Benedict Kingsbury
The editors of this volume regard international law as an ethical tradition to be appraised alongside Confucianism or liberalism. Certainly it is a tradition of thought — its adherents are conscious of carrying on a shared enterprise, recognize canonical texts and modes of argument, identify a common (if changing) set of problems, and have a defined professional identity of mutual recognition and mutual defense. But is it an ethical tradition? Three features of the international law tradition muddy comparison with archetypal ethical traditions.
First, international law is almost bound to aspire to universality: its normative propositions thus appeal to universalist ethical justifications, but seemingly-universal justifications often prove to be particularist when probed in hard cases. Ethical justifications in international law thus move between universals stated very abstractly — the ethic of peace and effectiveness has been preponderant among international lawyers since 1945 — and a plethora of unreconciled and often contested specific ethical structures. These can endure unreconciled because international law· holds itself out not only as an ethical tradition, but as a means of bridging traditions and establishing widely accepted criteria under which those from different ethical traditions can agree together on practical action. The discipline is thus in internal tension between this pull toward ecumenical neutrality and competing pulls of specific ethical traditions, above all the pull of the liberal ethical systems in which many of the dominant voices in international law are socialized.
Second, international law is to some extent validated by practice, and continuous movement between theory and practice is essential to the argumentative pattern of in international law. The concept of law involves both texts and behavior. Thus the internal criteria of the mainstream of the international law discipline require that it be explicated and evaluated not as pure theory or pure practice, but as a web spun between these poles.
Third, the tradition has never quite successfully integrated the view of international law as being about rights and duties of states with a view of international law as being expressly and directly concerned with people. It thus contains both an ethic of order between states; associated since the sixteenth century with European statecraft; and since the nineteenth century with positivism, and an ethic of rights of individuals and collectivities associated with Enlightenment rationalism, the American and French Revolutions, socialism, anti-colonialism, and human rights. The lack of resolution between these ethical strands is evident in much of the law concerning boundaries and territory.

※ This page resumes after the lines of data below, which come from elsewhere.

Simulation summary

Crystal, Symmetry, Case, Method, Remark, Result, lab value
ScPdGe, "P6̄2m, No. 189", -, MS-PBEl, -, mean density of states in a window of roughly ±0.2 eV centred on E_F 0.518 states/eV per atom, -
D019 Ni₃Sn, -, "+2.4% uniaxial strain along [1-100], other dimensions held", r2SCAN, -, ⟨d_NN⟩ 2.546 angstrom; minimum first-shell distance around Sn 2.624 angstrom; longest Sn–neighbour distance in the first coordination sphere 2.673 angstrom, -
HfVGa, "Imma, No. 74", -, r2SCAN, -, electron-phonon coupling constant λ 0.679; mean free path of electrons at 300 K 1.905 nm, -
Sc₃GeO, "Pm3̄m, No. 221", -, SCAN, -, cell volume per atom 16.2 Å³/atom, -
Ga₄Al₂N₃As₃, "P4̄m2, No. 115", -, PET-OMat-S (machine-learned potential), -, cell volume per atom 16.7 Å³/atom, -
BeTe, "P4₂/mnm, No. 136", -2% uniaxial strain along [110], HSE06, -, theoretical electronic band gap 2.52 eV, unstrained BeTe (F-43m): band gap 2.8 eV (indirect)
Ta4CN3, P2/m, -, BEEF-vdW, -, formation energy -0.89 eV per atom, -
InSnSb, "F4̄3m, No. 216", -, PBEsol, doubtful, mean density of states in a window of roughly ±0.4 eV centred on E_F 0.496 states/eV per atom, -
Na₂CdGeS₄, "I4̄, No. 82", -, SCAN, -, cell volume per atom 24.6 Å³/atom, -
alpha-Ti, P63/mmc, +1% uniaxial strain along [0001], PBEsol, -, "300 K lattice-scattering resistivity in the basal plane 47.88 μΩ-cm; ρ_c (phonon-limited, 300 K) 45.15 μΩ-cm; electron-phonon coupling constant λ 0.562; mean free path of electrons at 300 K 2.762 nm", "unstrained Ti (P63/mmc): resistivity 48 μΩ cm (single crystal, along c, 273 K), electron–phonon coupling constant 0.38 (empirical, from tunnelling, Tc and specific heat); unstrained Ti (hcp (α), P63/mmc): resistivity 46.9 μΩ cm (single crystal, in the basal plane, 300 K)"
AgIn₅, "P6̄2m, No. 189", -, HSE06, doubtful: it relaxed to a cell whose proportions differ from the given one's by over 8%, mean density of states in a window of roughly ±0.2 eV centred on E_F 0.378 states/eV per atom, -
MgAuPd₂, "P4/mmm, No. 123", -, HSE06, -, mean density of states in a window of roughly ±0.2 eV centred on E_F 0.267 states/eV per atom; avg. Fermi velocity v_F 8.876 10⁵ m/s; polycrystalline shear modulus in the Voigt-Reuss-Hill approximation 48.64 GPa; E_VRH 129.9 GPa; C11 181.6 GPa; C12 86.18 GPa, -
Simulation summary

Within DFT-r2SCAN, CuGaPb2 (space group I4/mcm) is found to have a volume of 23.1 Å³ per atom.
FeRh2Zn (space group Fm-3m) was studied in DFT-r2SCAN, where its volume equals 13.2 Å³ per atom.
When WC (P-6m2) is measured, the volume is 10.38 Å³/atom (diffraction). Within DFT-r2SCAN, WC (space group P6_3/mmc) (nonmagnetic calculation) is found to have a volume of 10.2 Å³ per atom.
MgIrSn (space group Fddd) was studied in DFT-r2SCAN, where its volume equals 19.4 Å³ per atom.
Within DFT-HSE06, HfTiSe3S (space group Pm) is found to have a volume of 25.8 Å³ per atom.
Within DFT-r2SCAN, Ba3Pt7Ag8 (space group P-62m) is found to have a volume of 20.7 Å³ per atom.
Co2Ni2Zn (space group I4/mmm) was studied in DFT-r2SCAN, where its volume equals 11.1 Å³ per atom.
CsTi2W8Si20N40 (space group Pm) was studied in DFT-r2SCAN, where its volume equals 13.4 Å³ per atom.
Ba4Mn4(P2NO6)(P2O7)3 (space group P1) was studied in r²SCAN+U, where its volume equals 13.3 Å³ per atom.
SrZrN2 (space group P6_3/mmc) was studied in DFT-r2SCAN, where its volume equals 14.5 Å³ per atom.
Bi4GeTe7 (space group P-3m1) was studied in r²SCAN+rVV10, where its volume equals 33.5 Å³ per atom.
Ti2ZnSb3 (space group Fmm2) was studied in DFT-r2SCAN, where its volume equals 21.0 Å³ per atom.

Computed values

BLYP predicts that BaIrNiCu [R3m] (+1.6% biaxial strain in the (0001) plane) has a volume of 23.3 Å³/atom.

r2SCAN+rVV10 predicts that Fr2Mn2BrCl5 [Amm2] (+1.6% uniaxial strain along [100]) (remark: not the ground state) has a volume of 29.7 Å³/atom.

TPSS predicts that fluorite-type PtGa2 [Fm-3m] has a volume of 17.6 Å³/atom. Experiment gives it a volume of 17.21 Å³/atom (diffraction).

LC-ωPBE gives Ga4P3Sb [Amm2] a volume of 21.3 Å³/atom.

HSE12s gives RbK2NaI4 [P2/m] a volume of 44.0 Å³/atom.

PET-OMat-S (machine-learned potential) gives Sc2CuAg2 [I4/mmm] a volume of 18.4 Å³/atom.

HSE gives Pb5C4Ge [I-4m2] a volume of 20.8 Å³/atom.

PET-OMAD-S (machine-learned potential) gives Li2PbGeS4 [I-42m] (-2.4% uniaxial strain along [001]) a volume of 20.1 Å³/atom.

r²SCAN predicts that V6RhSi [Pm-3] has a volume of 13.1 Å³/atom.

r2SCAN+D3(BJ) gives In2Ga2Te5S [Cm] a volume of 30.7 Å³/atom.

PBEsol+D3(BJ) predicts that NaLiMgTe2 [P3m1] has a volume of 25.8 Å³/atom.

GGA-PBEsol gives Hf4RhAu [P4/mmm] a volume of 19.0 Å³/atom.

optB88-vdW gives Ta4SnC2P [P-6m2] a volume of 14.8 Å³/atom.

LAK predicts that Ti2CP [P6_3/mmc] has a volume of 12.9 Å³/atom.

rVV10 predicts that Ta5NbS4 [Cmmm] has a volume of 18.2 Å³/atom.

GAM predicts that Cd2HgZn2S5 [R3m] has a volume of 24.7 Å³/atom.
First-principles data

Cs2B4O5(OH)4·H2O (space group P-1, No. 2); DFT (r2SCAN); avg. Bader charge (Cs) 0.91 e; avg. Bader charge (H) 0.62 e; avg. Bader charge (B) 2.42 e; avg. Bader charge (O) -1.52 e
LiGaHfCl6 (space group P-31c); r²SCAN+rVV10; energy separation between the two highest valence bands 0.57 eV
GdTaC2 (space group R-3m, No. 166); DFT (r2SCAN); modulus of the tantalum nuclear quadrupole coupling e²Qq/h 589 MHz; position of the highest-frequency peak in the tantalum NQR spectrum 126 MHz; C-site Vzz 0.08 ×10²¹ V/m²; EFG asymmetry parameter η at the C site 0.00
thallium antimonide (TlSb) (space group C2/m, No. 12); r²SCAN+rVV10; DOS(EF) 0.30 per eV per atom
Sc4RhPdGa2 (space group R-3m, No. 166); DFT (r2SCAN); DOS(EF) 0.54 per eV per atom
HfZr2NiPt2Al3 (space group Amm2); DFT (r2SCAN); C44 84.4 GPa; C55 103 GPa; C66 107 GPa
La4AsS2 (space group Cmcm, No. 63); r²SCAN+rVV10; As-site Vzz 7.94 ×10²¹ V/m²; EFG asymmetry parameter η at the As site 0.79; modulus of the arsenic nuclear quadrupole coupling e²Qq/h 59.7 MHz; position of the highest-frequency peak in the arsenic NQR spectrum 32.8 MHz; S-site Vzz -0.78 ×10²¹ V/m²; EFG asymmetry parameter η at the S site 0.05
AgNpO2(SeO3) (space group P-1); r²SCAN+U; number of electrons in occupied 4p states per Se atom 2.1; centre of gravity of the occupied Se 4p states with respect to the top of the valence band -5.38 eV; number of electrons in occupied 2p states per O atom 4.7; centre of gravity of the occupied O 2p states with respect to the top of the valence band -3.26 eV
SrNi2P (space group R-3m, No. 166); DFT (r2SCAN); avg. Bader charge (Sr) 1.32 e; avg. Bader charge (Ni) -0.25 e; avg. Bader charge (P) -0.83 e
Zr4Co2In5 (space group P2/m, No. 10); DFT (r2SCAN); Co–Co nearest-neighbor distance 2.60 Å; first-neighbor distance r(Zr–Co) 2.61 Å; first-neighbor distance r(Co–In) 2.80 Å; In–In nearest-neighbor distance 2.96 Å
SmNi2Ge2 (space group I4/mmm, No. 139); DFT (r2SCAN); DOS(EF) 0.63 per eV per atom
PtGaAl4 (space group I4_1/amd, No. 141); DFT (r2SCAN); avg. Bader charge (Pt) -4.49 e; avg. Bader charge (Ga) -2.61 e; avg. Bader charge (Al) 1.77 e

Rather than ruminate in detached and abstract terms on these three tensions in international law as an ethical tradition, I will make a specific argument from within the tradition, and develop this argument by reference to illustrative subject matter in which these tensions are actually evident. The argument I will make — a non-standard one, to the explained in Section 2 — is for an internationalized public law approach, and the subject matter I will explore to illustrate it in Sections 3-7 is the relation between people and boundaries.